● **Exercise brief**: Report, from the records below, every line where the word "r²SCAN" appears.

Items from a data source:
| compound | space group | case | theory | result |
|---|---|---|---|---|
| Cd6S3Se2Te | P3m1 | -1.5% biaxial strain in the (0001) plane | Stillinger-Weber (force field) | ΔE vs. the undeformed cell 4.513 meV per atom; mean biaxial stress (tension positive) -1.834 GPa |
| wurtzite InAs | - | -3% equibiaxial strain in (0001) | revPBE | ΔE vs. the undeformed cell 19.53 meV per atom; mean biaxial stress (tension positive) -3.432 GPa |
| GeSi<sub>2</sub> | P-3m1, No. 164 | +1% equibiaxial strain in (0001) | Tersoff (force field) | ΔE vs. the undeformed cell 2.631 meV per atom; mean biaxial stress (tension positive) 1.994 GPa |
| CuAu-I Ga<sub>0.5</sub>Al<sub>0.5</sub>As | - | +1% equibiaxial strain in (001) | PBEsol | ΔE vs. the undeformed cell 1.488 meV per atom; mean biaxial stress (tension positive) 1.069 GPa |
| orthorhombic tridymite (SiO<sub>2</sub>) | C222<sub>1</sub>, No. 20 | +4.5% uniaxial deformation along [010], cell otherwise fixed | CHGNet 0.3.0 (machine-learned potential) | ΔE vs. the undeformed cell 6.154 meV per atom; uniaxial stress (tension positive) 2.397 GPa |
| t-Te | - | +1.5% equibiaxial strain in (10-10) | revPBE+D3(BJ) | ΔE vs. the undeformed cell 3.344 meV per atom; mean biaxial stress (tension positive) 1.157 GPa |
| ordered InGa<sub>0.5</sub>Al<sub>0.5</sub>O<sub>3</sub> | Cm, No. 8 | +2% equibiaxial strain in (001) | PBE | ΔE vs. the undeformed cell 5.158 meV per atom; mean biaxial stress (tension positive) 3.651 GPa |
| inverse perovskite PbBa<sub>3</sub>O | Pm-3m, No. 221 | -2.4% equibiaxial strain in (001) | PBEsol | ΔE vs. the undeformed cell 10.92 meV per atom; mean biaxial stress (tension positive) -2.356 GPa |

RbPbPO4 in P21/m
functional: r²SCAN
electric field gradient V$_{zz}$ at P: -1.38 ×10²¹ V/m²
quadrupole asymmetry parameter for phosphorus: 1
DFT results

ion-pair process [LiI]2(g) + e⁻ → LiI⁺(g) + LiI⁻(g) + e⁻; PBE0-D3(BJ)//ωB97X-D3(BJ) (remark: not checked against measurements); thermochemical threshold Eth(0 K) 9.36 eV
gas-phase dissociative electron attachment e⁻ + RuCpH → RuCp + H⁻; CCSD(T)//ωB97X-D3(BJ) (remark: not checked against measurements; some of this molecule's thresholds have a large triples correction); thermochemical threshold Eth(0 K) 2.57 eV
gas-phase reaction e + MoH(CO)2 → CO⁺ + MoH(CO) + 2e; PBE0-D3(BJ)//ωB97X-D3(BJ) (remark: not checked against measurements); thermochemical threshold Eth(0 K) 15.88 eV
gas-phase EI fragmentation pathway WO2F + e⁻ → WO2 + F⁺ + 2e⁻; PBE0-D3(BJ)//ωB97X-D3(BJ) (remark: not checked against measurements); thermochemical threshold Eth(0 K) 23.62 eV
gas-phase dissociative electron attachment e⁻ + tBu-amd → (CH3)3CNCNC(CH3)3 + CH3⁻, parent molecule: the neutral radical of the N,N'-di-tert-butylacetamidinato ligand; r2SCAN-D4//ωB97X-D3(BJ) (remark: not checked against measurements); thermochemical threshold Eth(0 K) 0.63 eV
gas-phase reaction e + Mo(CO)2(PF3) → CO⁺ + Mo(CO)(PF3) + 2e; ωB97M-V//ωB97X-D3(BJ) (remark: not checked against measurements; a ground state's spin is unsure); thermochemical threshold Eth(0 K) 16.67 eV
gas-phase dissociative electron attachment e⁻ + c-C6H12 → C6H11⁻ (SMILES [CH]1CCCCC1) + H, parent molecule: cyclohexane; r2SCAN-D4//ωB97X-D3(BJ) (remark: not checked against measurements); thermochemical threshold Eth(0 K) 4.07 eV
the gas-phase dissociative ionization e⁻ + Zr(O)H2 → Zr(O)H⁺ + H + 2 e⁻; ωB97M-V//ωB97X-D3(BJ) (remark: not checked against measurements); thermochemical threshold Eth(0 K) 9.97 eV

First-principles data

| Formula | Symmetry | System | Method | Remark | Energy of substitution [eV] |
|---|---|---|---|---|---|
| intermetallic WFePt2 | P4/mmm, #123 | Mo_W center, site fraction 1/8 | r2SCAN meta-GGA | doubtful: it includes the strain energy of another functional's geometry | -0.23 |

Computed values

| crystal | space group | system | method | result | expt. |
|---|---|---|---|---|---|
| P₂O₅ | C2 | - | r2SCAN meta-GGA | formation energy -2.08 eV atom⁻¹ | P4O10 (phase not stated): formation enthalpy -2984 kJ/mol (298 K, relative to white P) |
| Au₂Ir₂Te₅ | R3̄m | - | r2SCAN+rVV10 | atomic volume 23.3 Å³/atom | - |
| Mg₂CoWO₆ | C2/m | - | r2SCAN+U | theoretical bandgap 2.36 eV | - |
| Sr4GeTe2 | I-42d | - | r2SCAN+rVV10 | total magnetic moment per atom 0.00 Bohr magnetons per atom | - |
| YAu₃O₃ | P6₃/mmc | - | r2SCAN meta-GGA | D_calc 10.60 g cm⁻³; formation energy ΔE_cp relative to the most competing phases 301 meV/atom; cohesion energy 4.46 eV atom⁻¹ | - |
| AlNbIrTe₅ | P1̄ | - | r2SCAN+rVV10 | formation energy -0.29 eV atom⁻¹ | - |
| FeTiO₃F | Cc | - | r2SCAN+U | bulk modulus B 177 GPa | - |
| VBi | Cmcm | - | r2SCAN+rVV10 | formation energy 0.02 eV atom⁻¹ | - |
| Rb₃Cu₂O₅(0 4 1) surface | Cmcm | - | r2SCAN meta-GGA | surface energy γ 0.22 J/m^2 | - |
| NiPd₆Se₄ | P2₁ | - | a learned potential, on a structure that the potential relaxed and DFT didn't | volume after relaxation with a machine-learning interatomic potential instead of DFT 16.46 Å³/atom; ΔE_f with both energy and relaxation from an ML potential instead of DFT -0.291 eV atom⁻¹; ML-potential decomposition energy (negative if stable, structure relaxed by the potential and not by DFT) 27 meV/atom | - |
| CsBa2Be2(BC4O12)(CO3)2 | I-42d | - | HSE06 hybrid DFT | E (HSE06) 59 GPa; shear modulus μ 23 GPa; elastic bulk modulus 47 GPa; minimum shear modulus 10.6 GPa; minimum linear compressibility normalized by volumetric compressibility (β_min/β_V) 0.30 % | - |
| Si4C4HCl | P3m1 | - | r2SCAN meta-GGA | formation energy -0.39 eV atom⁻¹ | - |
| ScAg₂Sn | Cmcm | - | r2SCAN meta-GGA | atomic volume 20.5 Å³/atom | - |
| W4B | Pmmn | - | r2SCAN meta-GGA | atomic volume 13.7 Å³/atom | - |
| Tl2PoTe3 | R-3m | start: HSE06 | G₀W₀@HSE06 with spin-orbit coupling | lasting inversion energy E_inv at the G_0W_0 level 0.00 eV | - |
| Ag₃Mn(NO₃)F₆ | P1 | - | r2SCAN meta-GGA | formation energy -1.44 eV atom⁻¹ | - |
| BiOF | P4₁22 | - | r2SCAN meta-GGA | optical dielectric constant calculated with r2SCAN 3.37 | - |
| CaAl₂C₂ | P3̄m1 | - | r2SCAN meta-GGA | total magnetic moment per atom 0.00 Bohr magnetons per atom | - |
| CoRh2Be | P4/mmm | - | r2SCAN meta-GGA | atomic volume 11.6 Å³/atom | - |
| LuNi₃H | Pm3̄m | double counting: fixed, bands: r2scan, kelvin: 600 | r2SCAN+DMFT at 600 K with a fixed double counting, paramagnetic | band gap of the paramagnetic state from DMFT 0.0 eV; DMFT mass enhancement 1/Z 1.13; DMFT Sommerfeld coefficient per mole of formula units 4.2 mJ/(mol K²); DMFT long-time local moment along one axis in the paramagnetic state, maximum over sites 0.02 Bohr magnetons; largest DMFT instantaneous on-site magnetic moment (z component) 0.96 Bohr magnetons | - |
| SrTi₃Au₅ | Cmcm | - | r2SCAN meta-GGA | formation energy -0.38 eV atom⁻¹ | - |
| Al₃MoO₆ | R3̄ | - | r2SCAN+U | bulk modulus B 237 GPa | - |
| FeInIrS₅ | P3m1 | - | r2SCAN+rVV10 | theoretical bandgap 0.00 eV | - |
| Fe₇O₁₁ | C2/c | - | r2SCAN+U | bulk modulus B 200 GPa | - |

Calculated properties

crystal, symmetry, case, method, remark, E_f [eV]
PbCdSn2Se4, P-1, "neutral Pb_Se defect (next to 2 Cd, 1 Pb and 3 Sn), 32-atom cell, from the pure elements", r²SCAN+rVV10+SOC, doubtful: it includes the strain energy of another functional's geometry, 2.06
LaPt2Ag3, P6/mmm, "neutral Va_La defect, 36-atom cell, from the pure elements", TM, doubtful: it includes the strain energy of another functional's geometry, 5.53
Rh2ZnB, P21/m, "neutral B vacancy, 32-atom cell, from the pure elements", r2SCAN meta-GGA, -, 1.81
Y4SbBi3, P2/c, "neutral Va_Bi defect (site 1 of 3), 32-atom cell, from the pure elements", SCAN+rVV10, doubtful: it includes the strain energy of another functional's geometry, 3.20
YCuSi, P-6m2, "neutral Cu_Y defect, 36-atom cell, from the pure elements", vdW-DF-cx, doubtful: it includes the strain energy of another functional's geometry, 4.14
Mg2Ni3Si Laves phase, -, "neutral Ni_Si defect, 24-atom cell, from the pure elements", r²SCAN+rVV10, -, 2.00
YGa2Sb, P4/mmm, "neutral Va_Y defect, 32-atom cell, from the pure elements", HSE06 hybrid DFT, doubtful: it includes the strain energy of another functional's geometry, 2.66
Be3HgZn2Te6, P3m1, "neutral Va_Te defect (next to 3 Be and 1 Hg), 36-atom cell, from the pure elements", r2SCAN meta-GGA, doubtful: a label or description may not fit the structure that was computed, 2.21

Calculated properties

formula; space group; system; experiment; functional; volume per atom [Å^3/atom]
KMgCuS2; P2/c, monoclinic; at 1.5 GPa; -; GGA-PBEsol; 21.6
BaScHg2Al2; P-3m1, trigonal; -; -; r²SCAN; 25.1
CuAuSn; R-3m; -; -; GGA-PBEsol; 18.7
Zr2MoAu; P4/mmm; -; -; MACE-MPA-0 (machine-learned potential); 19.2
Sc4ZrRh; P4/mmm, tetragonal; -; -; r²SCAN; 22.1
PbZnSeTe; R3m, rhombohedral; -; -; GGA-PBEsol; 32.5
Zn6Ag2B; Fm-3m, cubic; -; -; r²SCAN; 14.5
Cu3AuI4; P-43m, cubic; -; -; r²SCAN; 28.9
ZrN; P-62m; -; ZrN (Fm-3m): volume 11.99 Å³/atom (diffraction); GGA-PBEsol; 12.9
CaZrPbO5; P-1, triclinic; +1.2% uniaxial strain along [100]; -; PET-OMAD-S (machine-learned potential); 14.1
WMo2SSe5; Cm, monoclinic; -; -; optB86b-vdW; 20.1
HfTi2MoN4; P3m1, trigonal; -; -; LDA; 9.7
C2HgN2; I-42d, tetragonal; at 1 GPa; C2HgN2 (I-42d) at ambient pressure: volume 20.64 Å³/atom (diffraction); r2SCAN+D3(BJ); 18.6
Sn4CdSe5; I4/m, tetragonal; -; -; PET-OMAD-S (machine-learned potential); 25.5
luzonite Ga0.75Al0.25As; -; -; -; GFN1-xTB (tight binding); 23.4
NbSe2H; R3m; -; -; r2SCAN+D3(BJ); 16.8
MoPtAl2; P4/mmm, tetragonal; -; -; LDA; 14.2
CsMg2Cl5; C2; -; -; r2SCAN0; 32.1
GeSi2; P-3m1, trigonal; +0.5% biaxial strain in the (0001) plane; -; r²SCAN; 21.1
Rh2ZnGe; P4/mmm, tetragonal; -; -; AM05; 13.4
CuCdAlS3; Cm, monoclinic; -; -; GGA-PBEsol; 20.0
Ti3Cu4Sn2; P-62m, hexagonal; -; -; HSE06; 16.0
YNiZn4; P-6m2, hexagonal; -; -; MACE-MPA-0 (machine-learned potential); 16.0
B2AsP; R3m; 4 + 4 superlattice; -; GGA-PBEsol; 12.5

DFT results

HSE06 on r²SCAN geometries gives a Ga atom (neighbours O at 1.79, 1.85 and 1.88 Å; H at 1.58 Å; nearest metal Zn at 2.93 Å; 1.58 Å from the defect) at an O vacancy holding one H (charge -1; as H on metal; the missing O was bonded to 2 In and 2 Ga; nearest metals Ga at 2.1 Å, In at 2.4 Å, Ga at 2.4 Å, In at 2.8 Å and In at 3.2 Å) in amorphous InGaZnO4 generated with a cooling rate of 270 K/ps (remark: such values missed their lab check; a learned potential made the glass; it may ionize in a larger cell; metals trap two of the electrons, and in HSE06 such forms are almost never as stable as charge +1; includes a lasting rearrangement of the glass; the sign means little, as η is near 1) a quadrupole coupling C_Q of ⁷¹Ga of 24.0 MHz and a field-gradient asymmetry η of 1.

Calculated properties

With r²SCAN, we obtain for the kappa-phase Hf₉Mo₄P (112̄0) surface a surface energy of 2.2 J/m2.

With r²SCAN, we obtain for GaO₅Re [P2₁2₁2₁, no. 19] a volume of 17 Å³/atom.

[GFN1-xTB (tight binding)] Ge1 Si2 in P3m1, V_Si[0] (site 3 of 8), supercell size: 36 atoms: calculated E_gap (HOMO-LUMO) = 0.000 eV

Calculated properties

formula  symmetry  system  functional  remark  isotropic hyperfine interaction with the ²⁹Si nucleus [MHz]  anisotropic part b of the silicon-29 hyperfine interaction (where A∥ = a + 2b) [MHz]
diamond cubic Si  Fd-3m  C on Si's site next to Zn on Si's site, charge 0, spin 1, about C3v symmetry, nucleus: Si with 3 Si at 2.35 Å and 1 Zn at 2.55 Å, with the most spin, mean of 3 alike  r2SCAN on HSE06 geometries  the isotropic part lacks core polarization  -58.8  -14.1
3C-SiC  F-43m  O on C's site next to a vacancy of C, 3C polytype, charge +1, spin 1/2, about Cs symmetry, nucleus: Si with 4 C at 1.88 to 1.91 Å, 3.06 Å from the atom with the most spin, mean of 2 alike  DD-PBE0 on HSE06 geometries  the isotropic part lacks core polarization  -7.86  -1.25
beta-trisilicon tetranitride  -  complex of a missing Si atom and an interstitial O atom (v$_{Si}$–O$_{i}$), charge -3, spin 1/2, about Cs symmetry, nucleus: Si with 4 N at 1.72 to 1.75 Å, 2.47 Å from the atom with the most spin, mean of 2 alike  DFT-HSE06  the isotropic part lacks core polarization  -2.32  -2.78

● **Output of the exercise**:
functional: r²SCAN
PbCdSn2Se4, P-1, "neutral Pb_Se defect (next to 2 Cd, 1 Pb and 3 Sn), 32-atom cell, from the pure elements", r²SCAN+rVV10+SOC, doubtful: it includes the strain energy of another functional's geometry, 2.06
Mg2Ni3Si Laves phase, -, "neutral Ni_Si defect, 24-atom cell, from the pure elements", r²SCAN+rVV10, -, 2.00
BaScHg2Al2; P-3m1, trigonal; -; -; r²SCAN; 25.1
Sc4ZrRh; P4/mmm, tetragonal; -; -; r²SCAN; 22.1
Zn6Ag2B; Fm-3m, cubic; -; -; r²SCAN; 14.5
Cu3AuI4; P-43m, cubic; -; -; r²SCAN; 28.9
GeSi2; P-3m1, trigonal; +0.5% biaxial strain in the (0001) plane; -; r²SCAN; 21.1
HSE06 on r²SCAN geometries gives a Ga atom (neighbours O at 1.79, 1.85 and 1.88 Å; H at 1.58 Å; nearest metal Zn at 2.93 Å; 1.58 Å from the defect) at an O vacancy holding one H (charge -1; as H on metal; the missing O was bonded to 2 In and 2 Ga; nearest metals Ga at 2.1 Å, In at 2.4 Å, Ga at 2.4 Å, In at 2.8 Å and In at 3.2 Å) in amorphous InGaZnO4 generated with a cooling rate of 270 K/ps (remark: such values missed their lab check; a learned potential made the glass; it may ionize in a larger cell; metals trap two of the electrons, and in HSE06 such forms are almost never as stable as charge +1; includes a lasting rearrangement of the glass; the sign means little, as η is near 1) a quadrupole coupling C_Q of ⁷¹Ga of 24.0 MHz and a field-gradient asymmetry η of 1.
With r²SCAN, we obtain for the kappa-phase Hf₉Mo₄P (112̄0) surface a surface energy of 2.2 J/m2.
With r²SCAN, we obtain for GaO₅Re [P2₁2₁2₁, no. 19] a volume of 17 Å³/atom.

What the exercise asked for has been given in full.